ALTON — Manners are a courtesy many of us forget, but not for one group of Alton Middle School boys.
The students are members of The Impressive Gentlemen’s Club, an all-boys after-school club that focuses on educating young men on job prospects, etiquette and positivity.
“They really enjoy it, and I often have at least one student come up on meeting days and make sure we are still meeting,” group organizer Assistant Principal Felicia Rush-Taylor said. “There was a group here before I arrived, but when I came to AMS, the group had dismantled. Thanks to the support of the staff here at AMS, especially Dr. Spells, the superintendent; and Dr. Sandbothe, our principal, we were able to start the program again, and it has been fantastic.”
The program aims to start the young men on the path to success by expanding their career interests. The students are interested in sports such as basketball and football, and the program opens up different aspects of these sports, such as being a referee or coach, as well as other careers in fields such as law. After a visit to Alton law firm Simmons Hanly Conroy LLC, where John Simmons spoke to the group, a few of the young men were interested in pursuing a legal career. The group also recently made a trip to Sweetie Pie’s restaurant in St. Louis, getting a tour and speaking to a manager about the business.

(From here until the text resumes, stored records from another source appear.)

Relaxed structures from a DFT study of an O vacancy near the interface of amorphous SiO2 on amorphous InGaZnO4 (model 2)

They can include metastable forms and reference structures, such as a clean host or a free molecule. Learned potentials proposed many of the starting structures, and made any amorphous part.

A periodic cell (Ga20In20O149Si35Zn20), relaxed in HSE06:
244
Lattice="11 0 0 0 11 0 0 0 26.7144" pbc="T T T"
O 7.009 1.404 0.145
In 0.062 9.059 0.068
Zn 9.063 1.168 0.201
O 3.608 9.056 0.157
O 7.276 3.893 0.497
Zn 10.769 3.53 0.587
O 6.723 6.839 0.693
Zn 5.944 0.077 0.924
O 6.897 9.427 0.873
O 9.804 10.574 0.958
Ga 2.612 10.537 1.107
Zn 2.737 7.582 1.236
O 9.854 7.893 1.338
O 9.576 2.42 1.738
Zn 2.397 2.568 1.716
O 4.035 6.25 1.668
O 4.299 0.049 1.784
O 1.521 9.197 1.807
O 1.059 4.091 1.986
O 9.118 5.349 1.997
O 1.697 0.861 2.149
In 8.582 9.258 2.246
Zn 10.802 6.562 2.285
Zn 10.623 0.755 2.416
In 7.963 3.453 2.555
In 5.791 6.671 2.562
O 1.576 6.855 2.926
O 3.552 3.329 2.99
In 2.915 5.264 3.139
O 6.687 2.039 3.359
O 7.54 7.66 3.388
Ga 4.647 10.279 3.457
O 9.013 10.839 3.511
O 6.833 5.095 3.586
Ga 1.721 8.618 3.622
Ga 8.572 6.013 3.74
O 3.629 8.765 3.661
O 6.451 10.221 3.722
In 0.132 3.623 3.768
Zn 4.889 2.393 3.985
O 0.212 1.662 4.201
Zn 1.987 0.854 4.257
O 9.219 4.095 4.331
O 10.153 6.744 4.335
Ga 7.451 0.693 4.39
O 4.515 6.267 4.374
O 3.948 0.623 4.499
O 1.005 10.038 4.609
O 1.62 4.676 4.996
Zn 10.153 0.113 5.135
Zn 7.005 8.709 5.065
Ga 5.827 5.178 5.27
Ga 3.823 7.733 5.405
O 4.674 3.674 5.538
O 1.906 7.832 5.502
O 8.7 1.38 5.616
O 5.121 9.037 5.898
Ga 2.859 3.641 6.003
In 0.377 6.376 5.979
O 6.748 6.795 6.032
O 8.424 9.613 6.055
O 6.242 0.993 6.224
O 2.385 1.862 6.158
In 9.08 3.288 6.355
O 7.127 4.288 6.352
In 4.44 0.031 6.498
Ga 1.198 9.545 6.454
O 0.096 0.04 6.902
O 9.631 5.383 6.974
O 4.121 6.718 6.989
Zn 6.207 2.759 7.215
Ga 7.832 5.881 7.224
Zn 7.931 0.454 7.272
Ga 0.943 1.602 7.323
O 2.798 9.93 7.269
O 10.927 3.123 7.363
Zn 5.684 7.798 7.449
O 10.973 8.399 7.433
Ga 9.15 8.899 7.543
O 2.944 4.088 7.768
O 1.283 6.168 7.941
O 8.045 2.343 8.064
Ga 3.108 5.877 8.227
O 8.32 7.451 8.29
Zn 10.909 4.746 8.506
O 4.504 0.668 8.601
Zn 3.479 2.488 8.716
O 8.441 10.166 8.749
O 7.115 5.418 8.93
O 5.547 8.935 8.913
O 1.798 1.533 8.97
O 5.405 3.116 8.962
Ga 0.704 7.741 9.147
In 3.636 9.765 9.184
O 2.573 7.889 9.611
Ga 8.581 2.662 9.785
O 4.158 5.772 9.768
Ga 8.65 6.163 9.767
O 10.536 6.457 9.807
O 10.012 1.512 9.892
Ga 5.68 4.702 9.87
O 9.338 4.334 10.125
Zn 9.852 10.607 10.075
In 7.107 9.106 10.222
Ga 0.693 2.024 10.321
O 0.228 9.226 10.278
In 5.386 1.385 10.409
O 1.115 3.792 10.724
O 7.377 1.941 10.979
Ga 3.576 7.126 11.079
O 8.029 7.295 11.105
O 3.407 10.603 11.065
O 4.129 2.906 11.22
Zn 10.793 5.109 11.378
O 6.068 10.616 11.394
O 6.322 4.803 11.608
O 5.251 7.913 11.567
O 8.697 9.882 11.553
Ga 2.704 3.961 11.7
O 0.822 0.941 11.769
In 1.523 9.97 11.769
O 2.84 5.766 12.128
In 9.604 8.151 12.411
In 7.622 0.527 12.532
O 2.765 8.366 12.458
O 10.831 6.497 12.642
In 6.566 6.6 12.56
In 4.519 9.65 12.63
Zn 5.419 3.526 12.831
Zn 1.562 6.959 13.299
O 6.043 1.803 13.438
O 2.335 3.482 13.424
O 0.223 9.154 13.379
In 1.198 1.826 13.574
O 8.127 7.359 13.8
O 1.97 10.916 13.972
O 10.493 2.879 14.067
In 3.829 5.007 14.227
O 5.329 6.856 14.214
O 8.455 10.832 14.215
O 5.255 10.518 14.319
Si 0.901 9.922 14.66
Si 5.433 1.053 14.769
O 2.464 6.527 15.041
O 3.96 1.681 15.224
Si 8.277 7.513 15.416
O 10.786 10.793 15.444
Si 9.22 10.327 15.506
O 9.311 8.714 15.65
Si 10.597 2.958 15.651
O 1.591 8.9 15.681
O 1.277 2.419 15.822
Si 5.388 7.317 15.75
O 6.547 1.37 15.931
O 4.177 8.353 16.005
O 8.867 6.174 16.066
Si 2.656 7.769 16.083
O 6.853 7.864 16.113
O 9.255 2.207 16.204
Si 2.899 2.423 16.197
O 3.516 3.944 16.379
O 10.638 4.344 16.487
O 5.029 6.018 16.679
Si 7.952 1.376 16.759
O 8.503 10.865 16.856
Si 9.569 5.312 17.229
Si 4.61 4.648 17.398
O 2.94 1.719 17.624
O 5.934 3.789 17.636
O 2.425 7.42 17.641
O 8.438 4.488 18.009
O 7.645 1.98 18.227
O 10.31 6.263 18.296
O 0.608 0.76 18.527
Si 7.268 3.517 18.519
O 3.863 4.805 18.792
Si 1.922 1.691 18.86
Si 2.491 7.878 19.185
O 1.418 3.167 19.276
O 2.872 9.429 19.42
O 9.825 9.712 19.401
Si 10.78 0 19.701
Si 10.78 6.537 19.819
O 1.07 7.491 19.822
O 2.838 1.026 20.012
O 3.598 7.063 20.014
O 7.048 3.771 20.08
Si 3.818 5.496 20.248
O 9.854 1.093 20.472
O 0.092 5.098 20.516
Si 2.514 10.538 20.55
O 9.68 7.4 20.642
Si 1.255 3.979 20.674
O 0.923 10.484 20.734
Si 9.267 8.955 20.758
O 2.625 4.757 21.043
O 5.2 5.391 21.021
O 7.679 9.037 21.09
Si 6.427 4.437 21.406
O 0.982 2.839 21.788
Si 9.37 0.576 21.934
O 9.799 9.967 21.972
O 3.21 10.368 21.963
O 7.756 0.524 22.071
O 7.493 5.353 22.159
O 5.833 3.232 22.285
O 5.655 9.848 22.419
Si 7.238 9.987 22.354
O 10.056 1.528 23.034
Si 4.372 10.579 23.038
Si 0.496 2.265 23.209
O 4.784 1.097 23.36
O 9.73 4.995 23.368
O 8.823 7.365 23.354
Si 8.329 5.815 23.456
Si 5.274 2.598 23.628
O 7.847 9.67 23.829
O 1.43 1.214 24.031
O 3.954 3.371 24.204
O 0.562 3.495 24.235
O 1.022 6.018 24.287
Si 8.914 8.588 24.408
O 3.872 9.905 24.402
Si 10.859 4.909 24.489
O 6.441 2.73 24.75
O 7.582 5.519 24.824
O 3.303 7.328 24.831
O 10.346 9.098 24.856
Si 2.122 6.38 25.413
O 5.652 8.347 25.437
Si 4.062 8.652 25.386
Si 1.256 1.27 25.658
Si 3.493 3.528 25.736
O 8.23 8.026 25.801
O 10.273 4.926 26.016
O 2.796 4.963 25.951
O 10.839 1.841 26.172
O 2.418 2.366 26.263
O 1.592 10.816 26.267
Si 6.383 2.849 26.366
Si 6.801 8.195 26.532
O 1.37 7.166 26.6
O 4.79 3.164 26.679
In 8.378 5.689 26.71

A periodic cell (Ga40In40O299Si70Zn40, charge +2), relaxed in HSE06:
489
Lattice="11 11 0 -11 11 0 0 0 26.7144" pbc="T T T"
In -2.645 5.681 0.004
In -2.665 16.689 0.034
O -7.439 9.048 0.141
In 0.018 9.036 0.056
O 3.563 9.061 0.147
In 0 20.048 0.061
Zn -1.988 12.148 0.201
Zn 9.012 12.158 0.189
O -4.045 12.401 0.155
O 6.962 12.416 0.159
O -3.764 3.905 0.536
O -3.787 14.902 0.537
Zn -0.274 3.509 0.593
Zn -0.286 14.514 0.606
O -4.277 6.835 0.728
O 6.717 6.875 0.718
O -4.152 9.418 0.866
O 6.828 9.441 0.921
Zn -5.126 11.058 0.892
Zn 5.881 11.093 0.92
O -1.235 10.553 0.962
O 9.744 10.565 0.963
Ga -8.447 10.524 1.067
Ga 2.564 10.534 1.104
Zn 2.697 7.586 1.231
Zn 2.692 18.573 1.229
O -1.196 7.864 1.335
O -1.191 18.883 1.357
Zn 2.343 2.586 1.695
O 3.988 6.262 1.703
O -1.493 13.401 1.743
Zn 2.347 13.584 1.726
O 3.995 17.265 1.72
O -1.467 2.409 1.76
O 1.478 9.188 1.804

In addition to career exploration, the group learns about the importance of being prepared for the professional world. The students wear professional attire once per week to school, and guest speakers prepare them for the business world by introducing etiquette tips and techniques, such as how to conduct a formal business lunch. Students also learn concepts such as integrity and team-building, and the club has volunteered its time to man concession stands and work as ushers at concerts.
The group will continue next year and Rush-Taylor said she hopes to bring in new speakers to share information about their occupations and visit a local college to speak with student volunteers and professors. She credits all of the speakers who have donated their time and knowledge, school and district employees, John and Jayne Simmons and parents for the program’s success and positive results.
“We set an individual goal with each of the students and follow up with them and their teachers throughout the school year,” she said. “One of the young men made a goal to not be late to class as much, and throughout the year his tardiness improved. The boys are excited about it and seem to enjoy the club, and they have been great about following up on their goals.”